§ What is being asked
From the passage on gravitational wave detection with pulsars, list every named collaboration or international team, giving the full name followed by its short form in parentheses.

§ Given passage

We are at an interesting point in the development of the human race. This is the first time in our history that we are sufficiently advanced enough to measure subtle fluctuations in the fabric of space and time. Of course, we are not quite there yet. Many nations are building dedicated ground based instruments capable of measuring distances to an accuracy of one part in ten thousand billion billion, the precision required to measure these space-time fluctuations which are commonly referred to as gravitational waves. These ground based gravitational wave observatories have been in operation for almost ten years now. Through hard work and dedication, these machines are steadily approaching a sensitivity level that will make it possible to detect gravitational waves for the first time. After this event, our understanding of the universe will be forever changed.....

What if we were not confined to stay on this world? When it comes to detecting gravitational waves, bigger is better, to a point. Detecting gravitational waves requires us to measure changes in distance between two locations. The greater the initial separation, the larger the change generated by the gravitational wave. Ground based observatories are limited to a few kilometers. Imagine if we had the entire Galaxy to play with!

This is exactly what an international group of scientist are currently developing with Arecibo as the lead instrument. The North American Nano Hertz Gravitational Wave Observatory, known as NANOGrav, is a collaboration of researchers from the US and Canada. There primary goal is to detect gravitational waves by observing an exotic class of star known as a radio pulsar.

Discovered over 40 years ago, pulsars are the remains of a dying star. They are more massive then the Sun but only twenty kilometers across. These stars are observed to emit regular bursts of radio radiation. The observed regularity can be used to determine local environment of the star. As the star moves towards or away from us, our telescope will observe the emitted pulses to arrive a little earlier or later. Hence, pulsars can be used to detected the presence of gravitational waves.

The members of NANOGrav have a challenging task ahead of them. Like the ground based observatories, the pulsar based technique needs to be further developed in order to make it a viable method of gravitational wave detection. Currently, NANOGrav scientists are working on many aspects of the problem which include searching the galaxy for more radio pulsars that are suitable for gravitational wave detection, developing techniques to better measure the arrival time of radio pulses, and performing long term observations of currently know pulsars. NANOGrav is also forging relationships with other international teams with similar goals like the Parkes Pulsar Timing Array (PPTA) and the European Pulsar Timing Array (EPTA). Working together, these groups will make enormous progress in our ability to detect gravitational waves using pulsar observations. It is possible that the NANOGrav scientists and there collaborators may even be the first to find direct evidence of gravitational waves.

§ Source material
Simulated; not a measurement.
{"material": "amorphous SiO₂/largely crystalline HfO₂ with an oxide layer of 50% In and 50% Nd", "family": "dipole layers between amorphous silica and largely crystalline hafnia", "design": {"dopant": "Nd", "codopant": "In", "share": 50}, "added_cations_1e14_per_cm2": {"In": 3.63, "Nd": 3.63}, "method": "Learned potentials made this structure. NEP89 quenched the two films, and PET-MAD relaxed them, and then, with every mass set to 25 u, melted the middle of the stack at 5000 K, held it at 3200 K for 4.5 ps, cooled it to 1400 K in 9 ps and then to 100 K, and relaxed it. r²SCAN in our DFT code at 500 eV (PAW, Γ point, dipole correction) then relaxed it for up to 12 steps, towards 0.12 eV/Å. Atoms tagged 0 stayed where the potentials put them, and those tagged 2 moved as one body. The undoped stacks' and crystalline oxides' values were calculated beforehand in our DFT code, with the same PAW files. A threshold shift is the vacuum step of a blank, which is the same stack with a layer of HfO₂, less this stack's. The learned potential is poor for open 4f shells, so it melted La in place of Nd, and only the DFT relaxation tells the two apart. There Nd is trivalent, with its 4f electrons held in the core, so their levels are left out of the gap.", "check_against_measurements": "This method missed its check: for six elements, differences between mean shifts were 0.32 V off, where 0.25 was allowed and predicting no change gives 0.44. That supports a large change's direction, and not its size. The other quantities are unchecked. No measured shift was compared for In. No measured shift was compared for Nd.", "limits": "There is no silicon channel, gate metal or fixed charge, and the layer was put at the interface by hand. The potentials have no explicit long-range electrostatics. PET-MAD's energies favour large dipoles more than r²SCAN's do, so it probably exaggerates differences between layers. The slab's free faces can set its gap. The melt's height is fixed by an assumed volume for each oxide, which the added thickness mostly repeats.", "note": "This is one small glass. Its step scatters from glass to glass by 0.6 to 1.2 V, depending on the layer, so only the mean of many is a prediction. A state's shares are as our DFT code divides it among the atoms, and another division would give other shares.", "caution": "Some of these results are doubtful; see the notes after them.", "zero_of_the_shifts": "The blank only adds HfO₂ to HfO₂, which should shift nothing, yet its vacuum step lies 0.26 ± 0.05 V from that of the stack with no layer, for an unknown cause. So the zero of these shifts is unsure by about that much, and those from the blank were mostly more negative than the measured ones.", "threshold_shift_of_all_cells_V": {"mean": -0.443, "standard_error": 0.072, "cells": 127, "mean_from_the_stack_with_no_layer": -0.181}, "r2SCAN": {"vacuum_step_hafnia_less_silica_eV": -1.004, "slab_gap_eV": 3.704, "highest_filled_state_shares": {"O": 0.95, "Si": 0.01, "Hf": 0.02, "Nd": 0.02, "In": 0.0}, "lowest_empty_state_shares": {"O": 0.57, "Si": 0.03, "Hf": 0.07, "Nd": 0.07, "In": 0.27}, "threshold_shift_V": -0.64, "largest_force_left_eV_per_angstrom": 0.76, "dopants": {"In": {"effective_coordination_number": 4.8, "oxygen_bond_angstrom": 2.141, "share_of_its_oxygens_on_Si": 0.17, "share_of_its_oxygens_on_Hf": 0.72}, "Nd": {"effective_coordination_number": 5.56, "oxygen_bond_angstrom": 2.403, "share_of_its_oxygens_on_Si": 0.44, "share_of_its_oxygens_on_Hf": 0.56}}, "Si_O_Si_bridges": 44, "oxygens_on_one_Si": 8, "O_O_bonds": 0}, "structure_from_the_learned_potentials": {"cell_angstrom": [10.5, 10.5, 29.0], "elements": "O Si Si O O Si Si O O Si O O Si O O O O O Si O O O O O O O O O Si O O Si O O O Si Si O O O Si O O O Si O O Si O O Si Si Si O Si O O O O Si O O Si Si Si O Si Si O O O O O O Hf O Hf Hf O O O O Hf Hf O Hf O O O O O O Hf Hf O O Hf Hf O O Hf O O Hf Hf O O O O Hf Hf O O Hf O O Hf O O O O O Hf O O Hf O Hf O Hf O O O O Hf O O O Hf O O O O Hf O O O O Nd O O O In Nd Nd In O In O O Nd O In O", "tags": "01110100000101101000111101010101000000001111011110100011100101011101100111221122212122111222121122112212222111121121112212121211122222121122112111111111111111111111", "positions_angstrom": [[0.079, 10.281, 7.576], [9.786, 2.156, 14.034], [7.893, 5.181, 10.753], [1.492, 3.48, 9.683], [1.404, 2.57, 7.373], [6.705, 3.459, 8.938], [5.028, 10.358, 6.941], [2.867, 2.865, 5.262], [10.083, 4.404, 7.596], [9.795, 4.608, 5.985], [2.537, 8.238, 8.345], [7.984, 3.77, 9.952], [1.362, 2.436, 5.751], [7.637, 8.426, 11.594], [10.434, 9.989, 12.147], [9.0, 10.304, 5.417], [8.498, 6.52, 10.023], [5.268, 10.115, 8.52], [1.043, 3.939, 8.172], [8.203, 4.44, 5.633], [0.815, 8.872, 10.086], [8.519, 5.077, 12.226], [1.307, 1.532, 11.338], [1.114, 7.576, 12.387], [4.459, 1.349, 6.637], [2.577, 9.712, 12.124], [0.972, 0.906, 5.361], [6.211, 7.587, 9.517], [0.024, 10.211, 5.939], [3.226, 3.024, 11.804], [4.045, 9.175, 6.408], [5.017, 0.819, 9.789], [6.815, 3.069, 7.417], [0.403, 8.743, 5.418], [2.076, 5.134, 7.778], [9.358, 0.05, 8.629], [3.682, 5.298, 7.999], [0.218, 3.483, 5.224], [10.279, 6.094, 5.535], [7.656, 1.917, 5.298], [5.609, 6.091, 9.744], [3.184, 5.845, 12.238], [0.663, 5.057, 12.322], [3.435, 1.407, 9.727], [0.621, 7.326, 6.158], [4.046, 5.674, 9.567], [5.469, 0.303, 11.242], [7.744, 8.02, 10.02], [8.549, 9.152, 9.158], [2.228, 7.192, 5.947], [1.704, 6.182, 11.733], [4.264, 2.882, 6.108], [7.805, 0.562, 6.162], [8.265, 0.832, 7.708], [10.308, 0.94, 11.421], [5.858, 2.246, 9.564], [6.263, 5.029, 8.709], [6.435, 10.212, 6.158], [4.238, 3.925, 7.366], [9.826, 5.074, 13.219], [4.31, 6.599, 7.246], [1.424, 6.408, 10.103], [3.308, 7.849, 6.956], [2.434, 2.432, 10.53], [1.197, 7.669, 9.055], [9.692, 0.924, 9.931], [7.058, 3.302, 5.846], [1.208, 9.037, 11.685], [6.292, 5.532, 11.152], [5.545, 3.432, 5.229], [0.199, 7.421, 7.742], [9.376, 1.816, 12.418], [4.571, 7.811, 16.238], [4.795, 2.344, 17.688], [4.205, 3.754, 22.25], [0.323, 3.756, 23.725], [5.188, 9.036, 19.618], [3.152, 3.595, 18.136], [5.62, 5.508, 21.767], [3.091, 5.503, 21.962], [2.765, 0.252, 23.773], [4.696, 4.562, 15.174], [6.869, 2.002, 23.35], [0.443, 5.672, 19.604], [8.342, 5.504, 21.962], [6.87, 9.002, 23.351], [0.788, 1.665, 14.396], [7.39, 3.459, 16.525], [4.589, 5.588, 17.792], [8.014, 7.252, 23.774], [5.574, 3.756, 23.722], [5.618, 2.006, 21.765], [0.332, 1.895, 19.568], [1.62, 9.001, 23.352], [7.463, 6.744, 16.595], [9.878, 3.769, 19.99], [1.62, 5.502, 23.353], [4.206, 7.254, 22.252], [10.291, 10.238, 16.02], [9.711, 5.528, 17.977], [1.619, 2.003, 23.35], [0.324, 0.256, 23.724], [1.199, 0.319, 18.434], [9.457, 3.753, 22.25], [9.456, 7.255, 22.251], [0.323, 7.258, 23.727], [0.369, 2.007, 21.767], [9.937, 2.198, 17.685], [6.145, 10.294, 18.291], [7.758, 7.397, 13.336], [5.522, 5.637, 19.642], [3.092, 9.002, 21.962], [1.417, 7.521, 19.217], [5.668, 6.256, 15.908], [8.015, 0.252, 23.773], [2.113, 2.725, 19.507], [8.239, 6.982, 18.433], [4.698, 3.738, 19.969], [2.764, 7.25, 23.775], [3.091, 2.005, 21.961], [9.528, 7.134, 20.129], [8.341, 9.004, 21.962], [1.28, 1.007, 16.518], [2.766, 3.752, 23.776], [4.217, 7.179, 20.119], [9.455, 0.254, 22.249], [9.661, 0.297, 20.152], [5.635, 1.862, 19.469], [4.499, 0.351, 20.211], [4.205, 0.254, 22.25], [5.573, 0.258, 23.723], [0.371, 5.508, 21.768], [8.342, 2.005, 21.96], [5.573, 7.257, 23.726], [2.957, 7.146, 17.871], [0.37, 9.007, 21.766], [2.133, 5.293, 18.568], [2.92, 0.203, 15.652], [6.87, 5.502, 23.352], [5.62, 9.006, 21.768], [6.578, 7.538, 19.368], [7.505, 2.16, 19.006], [8.015, 3.752, 23.775], [8.513, 3.694, 18.092], [7.326, 5.079, 19.059], [9.496, 6.46, 14.011], [9.754, 3.786, 14.16], [2.178, 2.811, 16.668], [2.975, 1.024, 13.363], [9.191, 8.683, 17.89], [3.678, 9.016, 18.311], [5.145, 2.385, 13.655], [5.654, 2.684, 15.712], [6.952, 0.442, 13.215], [10.3, 8.008, 15.793], [0.208, 9.136, 19.475], [8.516, 1.485, 14.752], [4.311, 4.349, 13.106], [6.16, 6.538, 13.974], [7.876, 9.001, 14.335], [8.221, 0.418, 16.989], [6.029, 0.512, 15.5], [4.621, 9.902, 16.604], [1.767, 7.339, 16.386]]}, "structure_after_r2SCAN": {"cell_angstrom": [10.5, 10.5, 29.0], "elements": "O Si Si O O Si Si O O Si O O Si O O O O O Si O O O O O O O O O Si O O Si O O O Si Si O O O Si O O O Si O O Si O O Si Si Si O Si O O O O Si O O Si Si Si O Si Si O O O O O O Hf O Hf Hf O O O O Hf Hf O Hf O O O O O O Hf Hf O O Hf Hf O O Hf O O Hf Hf O O O O Hf Hf O O Hf O O Hf O O O O O Hf O O Hf O Hf O Hf O O O O Hf O O O Hf O O O O Hf O O O O Nd O O O In Nd Nd In O In O O Nd O In O", "tags": "01110100000101101000111101010101000000001111011110100011100101011101100111221122212122111222121122112212222111121121112212121211122222121122112111111111111111111111", "positions_angstrom": [[0.079, 10.281, 7.576], [9.891, 2.355, 13.887], [7.873, 5.144, 10.774], [1.411, 3.539, 9.682], [1.404, 2.57, 7.373], [6.69, 3.468, 8.927], [5.028, 10.358, 6.941], [2.867, 2.865, 5.262], [10.083, 4.404, 7.596], [9.795, 4.608, 5.985], [2.537, 8.238, 8.345], [7.962, 3.755, 9.926], [1.362, 2.436, 5.751], [7.63, 8.413, 11.645], [10.447, 10.102, 12.093], [9.0, 10.304, 5.417], [8.478, 6.5, 10.08], [5.268, 10.115, 8.52], [1.043, 3.939, 8.172], [8.203, 4.44, 5.633], [0.742, 8.933, 10.013], [8.485, 4.877, 12.214], [1.396, 1.57, 11.242], [1.058, 7.682, 12.344], [4.459, 1.349, 6.637], [2.61, 9.726, 11.896], [0.972, 0.906, 5.361], [6.232, 7.589, 9.53], [0.024, 10.211, 5.939], [3.323, 3.145, 11.576], [4.045, 9.175, 6.408], [4.948, 0.848, 9.739], [6.815, 3.069, 7.417], [0.403, 8.743, 5.418], [2.076, 5.134, 7.778], [9.358, 0.05, 8.629], [3.682, 5.298, 7.999], [0.218, 3.483, 5.224], [10.279, 6.094, 5.535], [7.656, 1.917, 5.298], [5.615, 6.099, 9.701], [3.174, 6.013, 12.116], [0.635, 5.162, 12.233], [3.393, 1.464, 9.557], [0.621, 7.326, 6.158], [4.053, 5.673, 9.552], [5.242, 0.4, 11.266], [7.756, 8.016, 10.08], [8.538, 9.168, 9.204], [2.228, 7.192, 5.947], [1.679, 6.294, 11.689], [4.264, 2.882, 6.108], [7.805, 0.562, 6.162], [8.265, 0.832, 7.708], [10.375, 1.048, 11.36], [5.848, 2.242, 9.544], [6.269, 5.044, 8.661], [6.435, 10.212, 6.158], [4.238, 3.925, 7.366], [9.8, 5.182, 13.12], [4.31, 6.599, 7.246], [1.387, 6.47, 10.065], [3.308, 7.849, 6.956], [2.448, 2.512, 10.397], [1.175, 7.713, 9.035], [9.716, 0.98, 9.886], [7.058, 3.302, 5.846], [1.183, 9.113, 11.596], [6.235, 5.448, 11.103], [5.545, 3.432, 5.229], [0.199, 7.421, 7.742], [9.438, 2.007, 12.277], [4.776, 7.777, 15.932], [4.597, 2.461, 17.166], [4.051, 3.905, 21.584], [0.169, 3.908, 23.058], [5.085, 9.193, 18.989], [3.03, 3.86, 17.644], [5.466, 5.66, 21.101], [2.936, 5.655, 21.296], [2.61, 0.404, 23.106], [4.458, 4.57, 14.805], [6.714, 2.154, 22.684], [0.374, 5.78, 18.919], [8.188, 5.655, 21.296], [6.715, 9.153, 22.684], [0.899, 1.804, 14.051], [6.996, 4.254, 15.929], [4.476, 5.606, 17.296], [7.86, 7.403, 23.108], [5.42, 3.908, 23.056], [5.463, 2.158, 21.098], [0.204, 2.152, 18.939], [1.466, 9.152, 22.686], [7.561, 7.052, 15.8], [9.584, 3.97, 19.324], [1.465, 5.654, 22.686], [4.052, 7.405, 21.585], [10.439, 10.361, 15.598], [9.638, 5.71, 17.275], [1.465, 2.154, 22.684], [0.169, 0.408, 23.057], [1.272, 0.629, 18.007], [9.302, 3.905, 21.584], [9.301, 7.406, 21.584], [0.168, 7.409, 23.06], [0.214, 2.158, 21.1], [9.775, 2.398, 17.11], [6.162, 10.432, 17.79], [7.626, 7.612, 13.53], [5.476, 5.796, 19.052], [2.938, 9.154, 21.296], [1.328, 7.685, 18.555], [5.738, 6.031, 15.549], [7.86, 0.403, 23.107], [1.778, 3.403, 19.105], [8.185, 7.173, 17.78], [4.581, 3.879, 19.368], [2.61, 7.402, 23.108], [2.937, 2.156, 21.295], [9.432, 7.224, 19.46], [8.187, 9.155, 21.296], [1.493, 1.061, 15.991], [2.611, 3.904, 23.11], [4.116, 7.324, 19.448], [9.301, 0.406, 21.583], [9.503, 0.482, 19.449], [5.529, 1.987, 18.845], [4.343, 0.502, 19.553], [4.05, 0.405, 21.583], [5.418, 0.409, 23.057], [0.216, 5.659, 21.102], [8.187, 2.156, 21.294], [5.418, 7.408, 23.059], [2.975, 7.328, 17.23], [0.215, 9.158, 21.1], [1.949, 5.555, 17.659], [3.155, 0.358, 15.095], [6.716, 5.654, 22.686], [5.466, 9.158, 21.101], [6.477, 7.682, 18.666], [7.309, 2.384, 18.086], [7.861, 3.904, 23.108], [8.415, 3.929, 17.373], [7.263, 5.296, 18.395], [9.436, 6.634, 13.759], [9.865, 3.97, 14.174], [2.034, 2.922, 16.295], [3.321, 1.063, 12.888], [9.189, 8.858, 17.338], [3.589, 9.251, 17.674], [5.438, 2.566, 13.212], [5.581, 2.817, 15.311], [7.091, 0.754, 12.973], [10.389, 8.174, 15.362], [0.23, 9.365, 18.873], [8.57, 1.753, 14.59], [4.475, 4.576, 12.749], [6.018, 6.445, 13.621], [7.776, 9.374, 14.249], [8.289, 0.482, 16.58], [6.091, 0.737, 15.112], [4.782, 9.876, 16.005], [1.948, 7.704, 15.674]]}, "notes_on_the_results": {"known_limit": "Where our DFT code holds a lanthanide's 4f shell in the core, it uses pslibrary's PAW files with an added f projector. That projector was set by agreement with VASP, so a repeat in VASP isn't wholly independent. "}, "run_times": ["melt and quench of 2 cells with the learned potential PET-MAD, 64 runs (164 atoms): 2,757 to 4,960 s each on 4 vCPUs (AMD EPYC, Intel Xeon).", "r²SCAN relaxation in our DFT code, 127 runs (164 atoms): 118 to 1,465 s each on 16 vCPUs (AMD EPYC, Intel Xeon).", "HSE06 single point in our DFT code, 4 runs (164 atoms): 840 to 1,235 s each on 16 vCPUs (Intel Xeon)."]}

§ Finished task
- North American Nano Hertz Gravitational Wave Observatory (NANOGrav)
- Parkes Pulsar Timing Array (PPTA)
- European Pulsar Timing Array (EPTA)